RobotCore: An Open Architecture for Hardware Acceleration in ROS 2

We introduce RobotCore, an architecture to integrate hardware acceleration in the widely-used ROS 2 robotics software framework. This architecture is target-agnostic (supports edge, workstation, data center, or cloud targets) and accelerator-agnostic (supports both FPGAs and GPUs). It builds on top of the common ROS 2 build system and tools and is easily portable across different research and commercial solutions through a new firmware layer. We also leverage the Linux Tracing Toolkit next generation (LTTng) for low-overhead real-time tracing and benchmarking. To demonstrate the acceleration enabled by this architecture, we design an intra-FPGA ROS 2 node communication queue to enable faster data flows, and use it in conjunction with FPGA-accelerated nodes to achieve a 24.42% speedup over a CPU.

GRiD: GPU-Accelerated Rigid Body Dynamics with Analytical Gradients

We introduce and release GRiD, an open-source, GPU-accelerated library for computing rigid body dynamics with analytical gradients. GRiD was designed to accelerate nonlinear trajectory optimization through optimized code generation, GRiD provides as much as a 7.2x speedup over a state-of-the-art, multi-threaded CPU implementation and maintains as much as a 2.5x speedup when accounting for I/O overhead.

Robomorphic Computing: A Design Methodology for Domain-Specific Accelerators Parameterized by Robot Morphology

We introduce robomorphic computing; a methodology to transform robot morphology into a customized hardware accelerator morphology. In this work, we (i) present this design methodology; (ii) use the methodology to generate a parameterized accelerator design for the gradient of rigid body dynamics; (iii) evaluate FPGA and synthesized ASIC implementations; and (iv) describe how the design can be automatically customized for other robot models. Our FPGA accelerator achieves speedups of 8x and 86x over CPU and GPU latency, and maintains an overall speedup of 1.9x to 2.9x deployed in an end-to-end coprocessor system. ASIC synthesis indicates an additional factor of 7.2x.

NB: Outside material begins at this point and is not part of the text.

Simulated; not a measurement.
{"formula": "TiV", "space_group": "P4/nmm", "property": "magnetic moments under pressure", "method": {"name": "r²SCAN, from cells of slightly less and more volume with the shape and atoms relaxed, at 0 K", "program": "dft", "known_error": "In our tests of r²SCAN on three strongly magnetic metals, the net moment's fall with pressure was within 12% of the measured one in two of them, but three times too small in YFe₂, and in 29 crystals whose d ln m/d ln V was 1 or more, another meta-GGA found no magnetic order in half, and typically differed by a factor of two in the rest."}, "notes": ["r²SCAN can give V, Cr or Mn moments that are too large, or that the real metal lacks, and may then make it far too soft. In one test, on ten metals in which a third or more of the atoms were of those elements and had at least 1 μB, three bulk moduli were 24 to 43% below the measured ones, and the rest within 18%.", "The remaining notes are on the crystal's structure and ground state.", "r²SCAN can give a metal moments that are too large, or that the real one lacks, and can choose the wrong order.", "r²SCAN's large moments on V made several metals' volumes over 5% too large in our tests."], "caution": "The crystal's structure or ground state is in some doubt; see the notes after the results.", "structure": {"origin_choice": 2, "cell": {"a": 3.121, "c": 6.507}, "sites": [["Ti", "2c", 0.25, 0.25, 0.1399], ["V", "2c", 0.25, 0.25, 0.6137]], "relaxed_in": "r²SCAN", "starting_structure": "a calculated one from the Alexandria database"}, "values": {"log_moment_slope_with_log_volume": 2.92, "hydrostatic_bulk_modulus_GPa": 104}, "ground_state": {"method": "r²SCAN", "program": "dft", "energy_above_hull_meV_per_atom": 44, "magnetic_order": "antiferromagnetic"}, "notes_on_the_results": {"notes": ["With 2% less and more volume (steps of 0.02 in ln V), and the shape and atoms relaxed, in the same magnetic order, the pressure changes by +2.13 and −2.04 GPa, which is a bulk modulus of 104 GPa. Each 1% of volume changes a by 0.34% and c by 0.32%.", "The integral of the spin density's size, which is 1.25 μB per atom, changes by −6.17% when squeezed and by +5.50% when stretched, so d ln m/d ln V is 2.92.", "The remaining notes are on the crystal's structure and ground state.", "In its magnetic order, a distortion strains the crystal by up to 1.9%, which is averaged out in the structure that is given."]}, "run_times": {"this_property": ["r²SCAN relaxation in a fixed cell, 6 runs (8 atoms, 720 k-points, spin-polarised): from 11 s (1 step) to 58 s (4 steps) on 16 vCPUs, summing to 3.0 min."]}}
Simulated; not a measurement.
{"formula": "Mg2ZrFe9", "space_group": "R-3m", "property": "magnetocrystalline anisotropy and orbital moments", "method": {"name": "r²SCAN with spin–orbit coupling, by second variation with a local stand-in for r²SCAN's exchange–correlation kernel in the spins' response", "program": "dft", "known_error": "On 20 ferromagnetic metals in our tests, given their measured structures and orders, it had the measured easy direction for 15 and the anisotropy constant within a factor of two for 10, but another order can reverse its sign."}, "notes": ["Orbital moments are means over a site's atoms, within atomic spheres, in second variation, and positive where parallel to the atom's spin.", "The finest k-mesh has 2,048 points, with 101 empty bands and a smearing of 0.1 eV.", "The anisotropy is for 0 K, and includes the dipolar energy. We haven't tested the orbital moments against measurements.", "An element's sites are numbered as they come in the structure.", "The remaining notes are on the crystal's structure and ground state.", "r²SCAN puts the magnetic metals Cr, Fe and Co too low in energy beside many of their compounds, so one that has been made can seem unstable, most of all where that element is among its competing phases.", "r²SCAN can give a metal moments that are too large, or that the real one lacks, and can choose the wrong order."], "values": {"anisotropy_constant_MJ_per_m3": -1.3, "anisotropy_energy_meV_per_magnetic_atom": -0.15, "easy_plane_at_right_angles_to": "c", "direction_is_clear_of_the_k_point_error": true, "field_that_turns_it_out_of_the_plane_T": 2.2, "spin_magnetisation_T": 1.46, "orbital_moments_μB": {"spins along c": {"Zr": -0.017, "Fe1": 0.042, "Fe2": 0.034, "Fe3": 0.036}, "spins along a": {"Zr": -0.013, "Fe1": 0.041, "Fe2": 0.04, "Fe3": 0.042}}}, "structure": {"cell": {"a": 4.949, "c": 23.915}, "sites": [["Mg", "6c", 0, 0, 0.1435], ["Zr", "3a", 0, 0, 0], ["Fe", "3b", 0, 0, 0.5], ["Fe", "6c", 0, 0, 0.333], ["Fe", "18h", 0.1669, 0.8331, 0.2497]], "relaxed_in": "r²SCAN", "starting_structure": "a calculated one from the Alexandria database"}, "ground_state": {"method": "r²SCAN", "program": "dft", "energy_above_hull_meV_per_atom": 127, "magnetic_order": "ferrimagnetic"}, "notes_on_the_results": {"notes": ["Spin–orbit coupling is added to the collinear state by second variation. In r²SCAN the spin moments within atomic spheres are Mg −0.17, Zr −0.60, Fe1 2.49, Fe2 2.69, Fe3 2.67 μB. The magnetic atoms are taken to be those of Fe1, Fe2 and Fe3.", "The spins lie in the plane at right angles to c. Along c they cost 0.152 meV per magnetic atom more, so K = −1.30 MJ/m³, to within about 0.02 from the k-points and their smearing.", "In meV per magnetic atom, the energy along a less that along c is made of −0.174 from spin–orbit coupling in second variation and +0.022 from the dipolar fields of every atom's moment (without a sample's shape). Half the change in each element's spin–orbit energy is Mg +0.000, Zr −0.008, Fe −0.165. That splits what two elements cause together equally between them, and would add up to the first part if second order were exact.", "As a magnet it has no easy axis, and so no magnetic hardness."]}, "run_times": {"this_property": ["r²SCAN single point with force-theorem magnetic anisotropy, 2 runs (12 atoms, 256 k-points, spin-polarised): 58 s (2,048-point k-mesh for the non-self-consistent bands) and 59 s on 16 vCPUs.", "pymatgen, Ewald sums of magnetic dipoles: 1 s on 4 vCPUs (AMD EPYC).", "Together these used 31 vCPU-minutes."]}}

Accelerating Robot Dynamics Gradients on a CPU, GPU, and FPGA

In this paper, we detail the designs of three faster than state-of-the-art implementations of the gradient of rigid body dynamics on a CPU, GPU, and FPGA. Our optimized FPGA and GPU implementations provide as much as a 3.0x end-to-end speedup over our optimized CPU implementation by refactoring the algorithm to exploit its computational features, e.g., parallelism at different granularities.